First, p-curves are a lot of work. A lot of articles are not written in a way that makes it easy to apply the p-curve app. Perhaps the analyses don't provide statistical output that fits the p-curve app's template. Even when the formatting fits, it's still a lot of work. And I think this is a good thing. P-curve is a potentially very powerful tool, and it needs to be handled responsibly. The hard work that goes into a p-curve will likely serve as a reminder to p-curvers to take this business seriously.

No stated hypothesis to be tested? This gives Sir Karl a headache.

No stated hypothesis to be tested? This gives Sir Karl a headache.

More surprising (and a bit disheartening), many of us faced an odd challenge. The logic of p-curve says that one should only include p-values from tests of primary hypotheses. Yet, a shockingly large number of studies out there are quite opaque about what the primary hypotheses actually were. Sure, on a quick skim, it sounds like the researchers were out to test a general idea. Then they give you a bunch of statistics. Then they interpret the statistics with a summary like “These analyses, consistent with our predictions, demonstrate that blah blah blah we were right blah.” Now, the analyses may be broadly consistent with a conceptual-level hypothesis. But it was far from universal that researchers would clearly delineate what their key statistical hypotheses were before the barrage of stats. This made it very tough to pin down which p-values to include.

Combined, these observations made me realize instances in my own publications where I could've been much more clear about why exactly I was doing which tests. Better yet, it made me think even more that preregistration is a good idea. Having tried it on one or two projects by now, it's pretty cool having hypotheses set and analysis code written before the data are even collected. That way, there's no way to sit down with a dataset and then try to remember exactly what the predictions were. No HARKing way.

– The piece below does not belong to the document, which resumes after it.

First-principles data

When TaVReS6 (P1) is calculated with r²SCAN+rVV10, the cell volume per atom is 17.9 A^3/atom. We ran DFT-r2SCAN on Co2Ge (Pnma) (remark: the magnetic order is undecided) and found that its largest atom-resolved magnetic moment is 1.21 Bohr magnetons, its magnetisation μ0M is 0.58 T, its absolute value of the spin polarization at EF is 44 % and its lowest energy among non-FM spin configurations, referenced to FM is 3 meV per magnetic atom. When Si3As4 (P-43m) is calculated with r²SCAN+rVV10, the net magnetic moment μ is 0.00 μB per atom. When Hg3In (Pm-3m) is calculated with DFT-r2SCAN, the formation energy from the elements is 0.00 eV atom⁻¹. When Bi7Cu16MnO32 (C2) is calculated with r²SCAN+U, the net magnetic moment μ is 0.00 μB per atom. We ran DFT-r2SCAN on LaPtCuSn2 (P21/m) and found that its net magnetic moment μ is 0.00 μB per atom. We ran DFT-r2SCAN on DyZnSn (P63/mmc) and found that its density ρ is 8.39 g/cm^3, its ΔE vs. competing phases is -65 meV atom⁻¹ and its total DOS at the Fermi energy is 0.15 per eV per atom. We ran PET-MAD, by classical dynamics on Sc5O2 (C2/m) (temperature: 1600) and found that its mean linear thermal expansion coefficient from 300 to 1600 K by molecular dynamics with a universal interatomic potential is 19.6 10⁻⁶/K. We ran RPBE on Mg3ZnTe4(102) surface (I-42m) and found that its adsorption energy of H2O calculated with the RPBE functional is -0.75 eV. We ran DFT-r2SCAN on Bi2Ru2O7 (Fd-3m) and found that its bulk modulus K is 189 GPa. When Pd8Sn2As (P4/mmm) is calculated with DFT-r2SCAN, the shear elastic modulus is 50 GPa and the modulus of elasticity is 135 GPa. When Mg4(CN2)N2 (Pnma) is calculated with DFT-r2SCAN, the cell volume per atom is 11.1 A^3/atom. We ran r²SCAN+U on Na2NiSiO4 (Pc) and found that its density ρ is 3.25 g/cm^3 and its ΔE vs. competing phases is 69 meV atom⁻¹. We ran DFT-r2SCAN on Zr8Sn4CN3(0001) surface (P-3m1) and found that its specific surface energy is 1.81 J/m2. When Hf2Se(0001) surface (P63/mmc) is calculated with r²SCAN+rVV10, the specific surface energy is 1.52 J/m2. We ran DFT-HSE06 on MgSO4 (Pnma) and found that its calculated smallest valence-to-conduction band separation at the same k-point is 7.95 eV. When Cd8Zn3RhTe12 (P1) is calculated with r²SCAN+rVV10, the density ρ is 5.86 g/cm^3, the ΔE vs. competing phases is 82 meV atom⁻¹ and the E_coh is 2.58 eV atom⁻¹. When AlGeO3 (P-31m) is calculated with evGW0 from r²SCAN, the minimum direct band gap (evGW0) is 6.55 eV. We ran r²SCANh on Zn4ThTi5O16 (Cm) and found that its net magnetic moment μ is 0.00 μB per atom. When the (010) surface of La17MnSn6O36 (P1) is calculated with DFT-r2SCAN (remark: perhaps lowered by a distortion), the specific surface energy is 0.72 J/m2. We ran r²SCAN+rVV10 on Li5Ba2Cd12 (R-3m) and found that its elongation ratio of the Wulff shape is 1, its Wulff shape flatness is 1.02, its dominant facet family's share of the equilibrium crystal shape (ECS) area is 21 %, its area-averaged γ of the equilibrium crystal shape (ECS) is 0.77 J/m2, its formation energy E_f of 5 nm NPs is -0.124 eV atom⁻¹ and its sphericity Ψ of the equilibrium particle shape is 0.98. When the (110) surface of CrZrSbO6 (P42nm) is calculated with r²SCAN+U, the specific surface energy is 1.28 J/m2. We ran RPBE on Lu2Ir3Si5 (Ibam) and found that its RPBE-calculated oxygen adsorption energy ΔE_O* is -1.444 eV. We ran DFT-r2SCAN on Ba8Bi15TaO48 (P312) and found that its net magnetic moment μ is 0.00 μB per atom. We ran r²SCAN+D4 on anti-CdI2-type Ti2O and found that its formation energy from the elements is -2.01 eV atom⁻¹. When Mg5SeS4 (I4/mmm) is calculated with DD-RSH-CAM with spin-orbit coupling, the calculated bandgap energy is 4.04 eV. When chalcopyrite CuBSe2 (I-42d) (no spin) is calculated with r²SCAN+rVV10, the density ρ is 5.77 g/cm^3 and the E_coh is 4.15 eV atom⁻¹. When Bi31FeO32Se16 (P4mm) is calculated with DFT-r2SCAN (remark: the magnetic order is undecided), the net magnetic moment μ is 0.06 μB per atom. We ran the study of adsorption in HSE06 (starting from r²SCAN's structures) on the (10-14) surface of RbCd4As3 (R-3m) (remark: at this coverage) and found that its DFT-HSE06 adsorption energy of atomic hydrogen is 0.514 eV and its HSE06 adsorption energy difference E_ads(H) − E_ads(CO) is 0.57 eV. When WNiP8 (P-31c) is calculated with DFT-r2SCAN, the cell volume per atom is 14.7 A^3/atom. When cubic SrF2 (Fm-3m) is calculated with r²SCAN+U+rVV10, the density ρ is 4.36 g/cm^3. As measured, it has a density of 4.24 g/cm³ (theoretical full density). We ran HSE06 with spin-orbit coupling where it matters, averaged at 300 K, over all directions on SrCuSeF (P4/nmm) and found that its average effective mass of holes with the HSE06 hybrid functional is 0.95 m_e.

Anyways, enough with the subjective impressions, how about the good stuff? As I mentioned, the project was open-ended. People could choose whatever they wanted (with the caveat that I banned any masturbatory self-p-curving). In total, the class came up with 10 p-curves. I promised my students that everything would remain anonymous in this post. I invited my students to give me a brief summary of their topics. So, without further ado, here are the curve topics, with brief rationales:

  1. The Taylor Noise Blast Aggression Paradigm. This is a classic proxy measure of behavioral aggression. The setup is straightforward. Participants think they're playing a game against a stranger in another room. The game has 25 (or 9, or however many you want) rounds. At each round, the “winner” gets to blast the “loser” with some noise over headphones. The winner gets to decide both the duration and intensity of the blast. Louder, longer blasts == more aggression. Sounds straightforward, so why p-curve it? Well, the literature is riddled with different ways to score the task, even within individual labs. Some studies average all 25 blasts delivered ("overall aggression"). Some only count the first blast (“unprovoked aggression”). Some only count the last 24 blasts or only the second blast (“retaliatory aggression”). Some count how many of 25 blasts were set at an intensity of at least 8 on a 10 point scale (“extreme aggression”). You get the point. Maybe the decision of which scoring method is always theoretically driven and precedes data collection. More cynically, maybe people report the scoring scheme that left the prettiest results. So, across all scoring schemes, does this method deliver evidence of evidence?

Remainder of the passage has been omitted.